For the first nine months of 2011, net earnings rose by 4.7% to € 197.1 million. EPS increased by 5.1% to € 13.15.
Net Assets and Financial Position
Total assets(as of September 30, 2011) grew by 4.5% from € 2,319.0 million to € 2,422.5 million. This rise is primarily attributable to an increase in both inventories and trade receivables based on the additional volume in business. The equity ratio rose sharply from 57.8% to 62.9%, signifying further improvement in our capital base. In absolute figures, shareholders’ equity increased by 13.7% from € 1,340.2 million to € 1,524.3 million.
PUMA’s overall Working Capital went up by 35.0% to € 668.7 million. On the asset side, inventories went up by 18.5% from € 449.2 million to € 532.4 million, supporting our continued and expected sales growth in addition to our new styles and offerings. Trade receivables also increased, up 13.3% from € 538.9 million to € 610.5 million. This again is an effect of our growth in sales compared to this point in time last year.

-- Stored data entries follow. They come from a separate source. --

Crystal & Space group & System & Method & Remark & Result \\
\hline
CaY2O4 & Fd-3m & - & ML-DFT-r2SCAN & - & valence-band hole effective mass 2.46 mₑ \\
hexagonal TiNiAs & P-62m, no. 189 & - & ML-DFT-r2SCAN & - & free-carrier plasma frequency 2.00 eV \\
monoclinic Ba$_3$Ta$_2$Se$_9$ & P2$_1$/c, no. 14 & - & ML-r2SCAN+rVV10 & - & effective mass of electrons 1.30 mₑ \\
rhombohedral Ge$_4$Sb$_2$Te$_7$(11-20) slab & R-3m, no. 166 & - & ML-DFT-r2SCAN & - & E$_{surf}$ 0.30 J/m² \\
Sc3BS6 & Cmc21 & (100) surface, from the bulk band edges & ML-DFT-HSE06 & - & ionization energy 6.19 eV \\
tetragonal MgF$_2$ & P4$_2$/mnm, no. 136 & - & ML-DFT-HSE06 & - & electronic part of the relative permittivity (ε$_{el}$) 1.92 \\
tetragonal AuCu2Te2 & I4/mmm & - & ML-r2SCAN+rVV10 & - & shear modulus 17.7 GPa \\
amorphous HfO$_2$ covered by crystalline MoReC$_2$ & - & - & ML-DFT-r2SCAN & a learned potential made the glass; this method failed a lab check & effective gate work function φ$_m$,eff 4.36 eV \\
# Surrogate-model predictions for possibly hypothetical materials (not simulated directly)

Q: What does ML-DFT (r2SCAN) give for Mn2Fe2CoB2 (Ama2)?
A: The room-temperature resistivity is 47 micro-ohm cm.

Q: What does ML-DFT (r2SCAN) give for Mg2AlSiPdRu2 (P-62m)?
A: The room-temperature resistivity is 20 micro-ohm cm.

Task: estimate the ML-DFT (PBEsol) result for YScAsS (Pm, no. 6).
Answer: room-temperature resistivity 20 micro-ohm cm

Task: estimate the ML-DFT (PBEsol) result for BeCo2P2 (I4/mmm, no. 139).
Answer: room-temperature resistivity 19 micro-ohm cm

Task: estimate the ML-PBEsol+SOC result for Sr5BiAs3O4 (P-6m2, no. 187).
Answer: room-temperature resistivity 47 micro-ohm cm

Task: estimate the ML-DFT (PBEsol) result for Y8Mg48N9O3 (R-3m, no. 166).
Answer: room-temperature resistivity 21 micro-ohm cm

Q: What does ML-DFT (r2SCAN) give for Pu3O4Te (P4/mmm)?
A: The room-temperature resistivity is 88 micro-ohm cm.

Task: estimate the ML-DFT (r2SCAN) result for Hf3Ni2Ge3 (Cmcm).
Answer: room-temperature resistivity 45 micro-ohm cm

Q: What does ML-DFT (r2SCAN) give for MgIrCuAl (F-43m, no. 216)?
A: The room-temperature resistivity is 8 micro-ohm cm.

Q: What does ML-PBEsol+SOC give for ThFeIr2 (P4/mmm, no. 123)?
A: The room-temperature resistivity is 26 micro-ohm cm.

Q: What does ML-DFT (PBEsol) give for YHf3N3 (R-3m, no. 166)?
A: The room-temperature resistivity is 40 micro-ohm cm.

Q: What does ML-DFT (r2SCAN) give for LuPtGe (Pnma, no. 62)?
A: The room-temperature resistivity is 31 micro-ohm cm.

Q: What does ML-DFT (r2SCAN) give for NdAl15Ge2Pd11 (P4/mmm, no. 123)?
A: The room-temperature resistivity is 15 micro-ohm cm.

Task: estimate the ML-PBEsol+SOC result for Y8Si3Sn3IrPd6 (R3m, no. 160).
Answer: room-temperature resistivity 85 micro-ohm cm

Q: What does ML-DFT (PBEsol) give for CrMnIrSi (F-43m)?
A: The room-temperature resistivity is 57 micro-ohm cm.

Q: What does ML-DFT (r2SCAN) give for Ta4ReC4 (I4/m)?
A: The room-temperature resistivity is 42 micro-ohm cm.

Task: estimate the ML-DFT (r2SCAN) result for Sr3La3Y2Fe16 (P63/mmc).
Answer: room-temperature resistivity 94 micro-ohm cm

Task: estimate the ML-DFT (r2SCAN) result for CaPdGe2 (Cmcm, no. 63).
Answer: room-temperature resistivity 25 micro-ohm cm

Task: estimate the ML-DFT (r2SCAN) result for Y4As3Se (Cmmm, no. 65).
Answer: room-temperature resistivity 18 micro-ohm cm

Q: What does ML-DFT (PBEsol) give for Ru6Ag5Zn2Al2Sb3 (R-3m, no. 166)?
A: The room-temperature resistivity is 22 micro-ohm cm.

Task: estimate the ML-DFT (r2SCAN) result for ScNi2In2 (I4/mmm, no. 139).
Answer: room-temperature resistivity 17 micro-ohm cm

Task: estimate the ML-DFT (PBEsol) result for EuAl4V2Pd6 (I4/mmm, no. 139).
Answer: room-temperature resistivity 43 micro-ohm cm

Q: What does ML-DFT (PBEsol) give for Ir3Pd28Rh (P4/mmm, no. 123)?
A: The room-temperature resistivity is 21 micro-ohm cm.

Q: What does ML-DFT (r2SCAN) give for PaFe2Co3Pt12 (Cmmm, no. 65)?
A: The room-temperature resistivity is 20 micro-ohm cm.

The Free Cashflow (before acquisitions) came in at € -89.4 million versus € 57.9 million last year. The additional outflow resulted from tax payments and higher working capital needed as well as higher CAPEX. For Capex, the company spent € 44.6 million versus € 35.5 million in 2010. The increase derives mainly from investments in the improvement of organizational processes and IT systems as well as in the expansion of our Retail store portfolio, all of which continue to be integral components of our growth strategy.
Total cash (as of September 30, 2011) dropped by 30.7% to € 289.5 million from € 417.9 million last year. Bank debts were reduced by 39.9% from € 57.2 million to € 34.4 million. As a result, the net cash position decreased 29.3%, from € 360.7 million to € 255.1 million.
PUMA did not activate its share buyback program during the third quarter of 2011.
Outlook for the Financial Year 2011
Going into the final quarter of 2011, we reiterate that PUMA’s target is €3 billion in sales for the full year. Our overall outlook remains positive despite the current uncertainty afflicting various markets at this time. We anticipate ongoing input cost volatility, although we have demonstrated in the third quarter that our ability to maintain gross profit margins remains undiminished. As previously communicated, our current elevated operating and capital expenditures are an integral part of our growth strategy. None the less, we continue to expect full year net earnings to improve in the mid-single digit range.